Hello

As of the checkbox I meant something like -
[ ] Trust DANE w/o CAs
[ ] Trust CAs w/o DANE
I.e. globally, not per domain. I admit it's not very practical.

As for self-constrained cert, assume the private key is compromised.
Now I tell my CA to revoke the certificate, and with DNSSEC I can't revoke
and have to wait.
If the certificate "constrains itself" to require a CA validation, having
signed TLSA will not prevent me from revoking it.

Actually now I see that this is also answers my own question why we need
usages 0 and 1 - they allow CA-based revocation
in case of the private key compromise.

I wonder if it's the only scenario which benefits from usage 0/1 ?

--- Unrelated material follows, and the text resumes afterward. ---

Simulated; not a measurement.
{"subject": "a clean grain boundary", "material": "Ta (bcc)", "boundary": "Σ11 (441)/(-2-25)[1-10] asymmetric tilt boundary", "method": "Plane-wave PAW DFT in our DFT code, at 0 K, without vibrations or spin–orbit coupling. The cell is a periodic bicrystal of 180 atoms, with two equivalent boundaries about 13 Å apart. r²SCAN relaxed its atoms (to 0.01 eV/Å, from a shaken start in place of the program's test for saddles) and its third vector, with the other two held at r²SCAN's bulk lattice. The boundary's energy is the bicrystal's excess over the perfect crystal, on the same k-points in the plane. The work of separation is the energy to part one boundary into two faces in the same repeat, so it has no plastic work and no larger reconstruction. The faces are as the cut leaves them, and may keep part of the boundary. r²SCAN relaxed the faces on a coarser mesh, and their energy is on the bicrystal's. The values in PBEsol and RPBE are single points on r²SCAN's structures, scaled evenly to each method's own bulk volume. The bicrystal's mesh has 28 k-points, a Gaussian smearing of 0.15 eV is extrapolated to none, and the smooth cutoff's middle is 450 eV in r²SCAN, 450 eV in PBEsol and 450 eV in RPBE. The search for lower electronic states was on for these energies.", "search": "Potentials only proposed the structures. 4,401 trials, many with annealing, varied the grains' slide and the boundary's number of atoms, in repeats of up to 2 coincidence cells. Most ran on the learned potential NEP89, and the learned potential PET-MAD ranked the best. The first two searches, which were independent, ended on the same energy. r²SCAN relaxed 5 candidates, and this is the lowest that ended soundly, or the simplest within 0.003 J/m² plus 0.7% of it. The cut is the weakest that the potential found among 129 flat and wavy ones, with the two weakest compared in r²SCAN.", "lab_check": "This sort missed its lab check, of clean boundaries in metals. The median of three of our higher-energy boundaries stood for a polycrystal. The energies were measured hot, and ours are at 0 K. Works of separation are unchecked.", "our_tests": "These are of samples from all our crystals. Of 62 boundaries searched again, about three times as long and from other seeds, 4 fell by 3 to 5% in energy and no other by over 1%. In 30, grains 1.7 times as thick changed the energy by 1.3% on average (at most 6.5%), and the excess volume by 0.03 Å (10% of its mean). In 11 others, chosen for their strained grains, grains 1.8 times as thick raised r²SCAN's energy by 2 to 15%. Relaxing 13 again, with no symmetry and the program's own tolerances and test for saddles, left 12 within 0.5%, while one grain of the other transformed. On six, VASP's r²SCAN was within 3% of our DFT code's in the work of separation, and in the energy within 4%, or 0.003 J/m² for a twin of 0.02.", "doubts": ["Some of these results are doubtful; see the notes after them."], "geometry": {"disorientation_deg": 50.5, "lower_grain's_directions": {"x": "[1-10]", "y": "[11-8]"}, "r²SCAN_lattice_constants_A": [3.305, 3.305, 3.305], "in_series": ["the misorientation of the (113) twin, on other planes through [1-10], at 54.7° (the plane's inclination to (113))"]}, "boundary_energy_J_m2": {"r²SCAN": 1.458, "PBEsol": 1.504, "RPBE": 1.356}, "work_of_separation_J_m2": {"r²SCAN": 4.22, "PBEsol": 4.27, "RPBE": 3.59}, "agreement": "The methods agree on the sign of the boundary's energy, and span 10% of r²SCAN's value. The methods agree on the sign of the work of separation, and span 16% of r²SCAN's value.", "r²SCAN_plain_faces": {"about": "r²SCAN relaxed the perfect crystal's slab, 14 Å thick or more and in its smallest repeat, at the flat cut on this plane that the potential found weakest. Where the grains' planes differ, it's the mean of their two slabs. The work to those faces is the work of that cleaving less the boundary's energy.", "work_of_cleaving_the_perfect_crystal_J_m2": 5.7, "work_of_separation_to_those_faces_J_m2": 4.24}, "r²SCAN_form": {"about": "A bond joins atoms within 3.99 Å. An atom is disturbed if its nearest shells, of twelve or more atoms, lie, as a root mean square, over a tenth of the shortest bond from their places in either grain. A hole's radius is the distance from its middle to the nearest nucleus. Counts are for one boundary.", "excess_volume_A3_per_A2": 0.15, "repeat_in_coincidence_cells": 2, "repeat's_area_A2": 125.5, "the_boundary's_plane_is": "no mirror or glide plane", "disturbed_atoms_per_nm2": 30.3, "net_bonds_missing_per_nm2": 1.6, "bonds_cut_in_separation_per_nm2": 56.6, "shortest_distances_A": {"bicrystal": {"Ta–Ta": 2.63}, "bulk": {"Ta–Ta": 2.86}}, "roomiest_hole's_radius_A": {"bicrystal": 2.14, "bulk": 1.85}}, "r²SCAN_sites": {"about": "The 12 most disturbed of the boundary's unlike sites, and then the bulk's.", "columns": ["element", "height_over_the_boundary_A", "in_each_repeat", "bonds", "shortest_bond_A", "mean_bond_A", "voronoi_volume_A3", "bader_charge_e"], "rows": [["Ta", 0.16, 1, 14, 2.68, 3.09, 17.9, -0.07], ["Ta", 0.16, 1, 14, 2.68, 3.09, 17.9, -0.07], ["Ta", 0.94, 1, 14, 2.75, 3.14, 19.4, 0.13], ["Ta", -0.52, 1, 12, 2.63, 2.93, 17.3, -0.12], ["Ta", -0.51, 1, 12, 2.63, 2.93, 17.3, -0.12], ["Ta", 0.95, 1, 12, 2.65, 2.9, 16.7, -0.25], ["Ta", -0.97, 1, 12, 2.68, 2.93, 17.2, -0.2], ["Ta", -0.93, 1, 12, 2.64, 2.93, 17.1, -0.21], ["Ta", 2.99, 1, 16, 2.73, 3.19, 19.4, 0.23], ["Ta", -1.38, 1, 12, 2.64, 2.96, 17.4, -0.34], ["Ta", -2.01, 1, 16, 2.84, 3.2, 19.9, 0.3], ["Ta", -0.97, 1, 16, 2.84, 3.24, 20.6, 0.27], ["Ta", "bulk", null, 14, 2.86, 3.05, 18.0, 0.0]]}, "r²SCAN_other_forms": [{"repeat_in_coincidence_cells": 2, "boundary_energy_J_m2": 1.462, "excess_volume_A3_per_A2": 0.15}, {"repeat_in_coincidence_cells": 1, "boundary_energy_J_m2": 1.5, "excess_volume_A3_per_A2": 0.14}], "r²SCAN_structure": {"about": "The relaxed bicrystal, in Cartesian Å. One boundary lies at z = 13.09, and the other at about 1.", "cell": [[9.347, 0.0, 0.0], [-2.337, 13.424, 0.0], [-0.006, 2.804, 26.189]], "atoms": ["Ta 7.01 5.80 0.13", "Ta 2.34 0.19 0.24", "Ta 2.34 4.89 0.25", "Ta 7.01 3.08 0.29", "Ta 7.01 0.41 0.61", "Ta 0.81 2.48 1.03", "Ta 3.86 2.48 1.03", "Ta 4.67 11.05 1.05", "Ta 0.00 10.96 1.07", "Ta -0.02 8.14 1.68", "Ta 4.70 8.17 1.70", "Ta 2.33 13.08 1.70", "Ta 7.02 13.08 1.71", "Ta 2.36 9.99 2.13", "Ta 6.99 10.03 2.16", "Ta -0.09 5.04 2.17", "Ta 4.76 5.04 2.17", "Ta 2.34 6.75 2.28", "Ta 7.00 6.83 2.57", "Ta 7.01 3.51 2.98", "Ta 2.33 3.60 3.05", "Ta 2.34 0.47 3.21", "Ta -0.12 1.88 3.47", "Ta 4.79 1.89 3.48", "Ta 4.67 13.41 3.55", "Ta 0.01 10.24 4.05", "Ta 2.29 11.93 4.06", "Ta 4.66 10.26 4.08", "Ta 7.07 11.96 4.09", "Ta 2.33 8.63 4.41", "Ta 7.01 8.70 4.51", "Ta -0.01 7.06 4.57", "Ta 4.68 7.07 4.57", "Ta 2.34 5.53 4.94", "Ta 7.01 5.47 4.96", "Ta 0.01 3.95 5.26", "Ta 4.66 3.95 5.28", "Ta 2.34 2.22 5.55", "Ta 7.01 2.23 5.57", "Ta 6.99 14.05 5.91", "Ta 2.36 14.04 5.91", "Ta 0.01 12.42 6.08", "Ta 4.67 12.37 6.17", "Ta 2.33 10.72 6.46", "Ta 7.02 10.73 6.49", "Ta 0.01 9.12 6.72", "Ta 4.67 9.11 6.72", "Ta 2.34 7.50 6.97", "Ta 7.01 7.49 7.00", "Ta 0.00 5.94 7.29", "Ta 4.67 5.93 7.31", "Ta 2.34 4.31 7.57", "Ta 7.01 4.31 7.57", "Ta -0.01 2.69 7.80", "Ta 4.68 2.71 7.83", "Ta 2.34 1.06 8.12", "Ta 7.00 1.01 8.21", "Ta 7.03 12.80 8.37", "Ta 2.32 12.81 8.37", "Ta 0.00 11.20 8.72", "Ta 4.67 11.20 8.74", "Ta 2.35 9.47 9.01", "Ta 7.00 9.48 9.03", "Ta 0.00 7.95 9.33", "Ta 4.67 7.90 9.35", "Ta 2.33 6.36 9.71", "Ta 7.02 6.37 9.72", "Ta 0.00 4.73 9.77", "Ta 4.68 4.80 9.88", "Ta -0.06 1.47 10.20", "Ta 2.35 3.16 10.21", "Ta 4.72 1.50 10.23", "Ta 7.00 3.18 10.24", "Ta 0.00 13.43 10.74", "Ta 2.22 11.54 10.81", "Ta 7.13 11.54 10.82", "Ta 4.67 12.95 11.08", "Ta 4.68 9.83 11.24", "Ta 0.00 9.91 11.31", "Ta 0.01 6.60 11.72", "Ta 4.67 6.68 12.00", "Ta 2.25 8.39 12.12", "Ta 7.10 8.39 12.12", "Ta 0.02 3.40 12.12", "Ta 4.65 3.43 12.16", "Ta 7.00 13.77 12.58", "Ta 2.35 13.77 12.58", "Ta 2.31 5.25 12.59", "Ta 7.03 5.28 12.61", "Ta 7.01 2.47 13.22", "Ta 2.34 2.38 13.24", "Ta 3.15 10.94 13.26", "Ta 6.20 10.94 13.26", "Ta 0.00 13.02 13.68", "Ta 0.00 10.35 14.00", "Ta 4.67 8.53 14.03", "Ta 4.67 13.24 14.05", "Ta 0.00 7.62 14.16", "Ta 4.67 4.82 14.40", "Ta 0.00 4.78 14.42", "Ta 0.00 1.90 14.84", "Ta 4.67 1.90 14.84", "Ta 7.13 12.45 15.31", "Ta 2.22 12.45 15.31", "Ta 2.47 6.69 15.32", "Ta 6.88 6.70 15.35", "Ta 2.31 9.47 15.42", "Ta 7.03 9.47 15.42", "Ta 2.33 3.90 15.83", "Ta 7.02 3.94 15.84", "Ta 4.67 11.24 16.09", "Ta 0.00 14.47 16.30", "Ta 4.67 14.53 16.36", "Ta 0.00 11.48 16.64", "Ta 0.00 8.68 16.79", "Ta 4.67 8.63 16.88", "Ta 0.01 5.90 16.94", "Ta 4.67 5.89 17.01", "Ta 0.02 3.11 17.32", "Ta 4.65 3.11 17.33", "Ta 7.04 13.67 17.74", "Ta 2.30 13.67 17.75", "Ta 2.36 10.75 18.00", "Ta 6.99 10.75 18.01", "Ta 2.31 7.88 18.17", "Ta 7.04 7.89 18.19", "Ta 7.01 5.08 18.43", "Ta 2.34 5.08 18.46", "Ta 7.01 2.25 18.79", "Ta 2.34 2.29 18.84", "Ta 4.68 12.74 19.03", "Ta -0.01 12.81 19.16", "Ta 4.67 9.93 19.42", "Ta 0.00 9.94 19.45", "Ta 0.00 7.09 19.62", "Ta 4.66 7.11 19.64", "Ta 0.01 4.27 19.90", "Ta 4.66 4.26 19.92", "Ta 2.33 14.83 20.24", "Ta 7.01 14.83 20.24", "Ta 2.34 11.97 20.56", "Ta 7.00 11.96 20.58", "Ta 2.34 9.12 20.84", "Ta 7.00 9.14 20.85", "Ta 7.01 6.29 21.03", "Ta 2.33 6.30 21.06", "Ta 7.01 3.42 21.31", "Ta 2.33 3.49 21.45", "Ta 4.67 13.94 21.63", "Ta 0.00 13.98 21.68", "Ta 4.67 11.15 22.02", "Ta 0.00 11.15 22.04", "Ta -0.03 8.34 22.29", "Ta 4.70 8.35 22.31", "Ta 0.02 5.48 22.47", "Ta 4.65 5.48 22.47", "Ta 4.70 2.56 22.73", "Ta 9.31 2.56 22.73", "Ta 2.35 13.12 23.15", "Ta 6.98 13.12 23.15", "Ta 2.34 10.34 23.47", "Ta 7.00 10.33 23.54", "Ta 2.33 7.60 23.60", "Ta 7.01 7.55 23.69", "Ta 7.01 4.75 23.84", "Ta 0.00 15.13 24.11", "Ta 4.67 15.18 24.18", "Ta 2.33 4.99 24.39", "Ta -0.01 12.29 24.64", "Ta 4.67 12.33 24.65", "Ta -0.03 6.76 25.05", "Ta 4.69 6.76 25.06", "Ta 0.13 9.53 25.13", "Ta 4.53 9.54 25.16", "Ta 4.78 3.78 25.16", "Ta -0.12 3.78 25.17", "Ta 2.33 14.33 25.63", "Ta 7.00 14.33 25.64", "Ta 7.00 11.45 26.06", "Ta 2.34 11.41 26.07"]}, "notes_on_the_results": {"doubts": ["The grains are distorted even in their middles (an atom's neighbours lie up to 0.19 Å from their places), so the two boundaries interact. In our tests that often left such an energy a few per cent too low, and at most 15%.", "In r²SCAN the cleaved cell is spin-polarised."]}, "run_times": ["search for the boundary's low forms, on the learned potential NEP89 (in LAMMPS) and the learned potential PET-MAD, 2 runs: 906 to 958 s each on 16 vCPUs (AMD EPYC, Intel Xeon).", "r²SCAN relaxation of the bulk, in our DFT code (1 atoms): 16 s on 16 vCPUs (AMD EPYC).", "r²SCAN relaxation of one form of the boundary, with single points of it and of the perfect crystal, in our DFT code, 2 runs (180 atoms): 1,288 to 1,346 s each on 32 vCPUs (Intel Xeon).", "r²SCAN relaxation of one form of the boundary, with single points of it and of the perfect crystal, in our DFT code, 3 runs (89 to 91 atoms): 902 to 2,049 s each on 16 vCPUs (Intel Xeon).", "r²SCAN single points of the bicrystal and the perfect crystal, in our DFT code, 3 runs (89 to 180 atoms): 89 to 216 s each on one H100.", "search for the weakest cut, on the learned potential PET-MAD (180 atoms): 252 s on 16 vCPUs (AMD EPYC).", "r²SCAN relaxation and single point of the cleaved cell, in our DFT code, 4 runs (49 to 180 atoms): 52 to 1,038 s each on one H100.", "PBEsol relaxation of the bulk, in our DFT code (1 atoms): 15 s on 16 vCPUs (AMD EPYC).", "PBEsol single points of the bicrystal and the perfect crystal, in our DFT code (180 atoms): 103 s on one H100.", "PBEsol single point of the cleaved cell, in our DFT code (180 atoms): 74 s on one H100.", "RPBE relaxation of the bulk, in our DFT code (1 atoms): 19 s on 16 vCPUs (AMD EPYC).", "RPBE single points of the bicrystal and the perfect crystal, in our DFT code (180 atoms): 112 s on one H100.", "RPBE single point of the cleaved cell, in our DFT code (180 atoms): 149 s on one H100.", "search for the perfect crystal's weakest flat cut, on the learned potential PET-MAD (49 atoms): 39 s on 8 vCPUs (AMD EPYC)."]}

Actually what made me ask is the following statement in
http://tools.ietf.org/html/rfc6394#section-3.1

> Continuing to require PKIX validation also limits the degree to which
> DNS operators (as distinct from the holders of domains) can interfere
> with TLS authentication through this mechanism. As above, even if a
> DNS operator falsifies DANE records, it cannot masquerade as the
> target server unless it can also obtain a certificate for the target
> domain.

I wonder how the fact that I created one record with use case 0,
prevents my DNS operator from creating a false record with use case 2.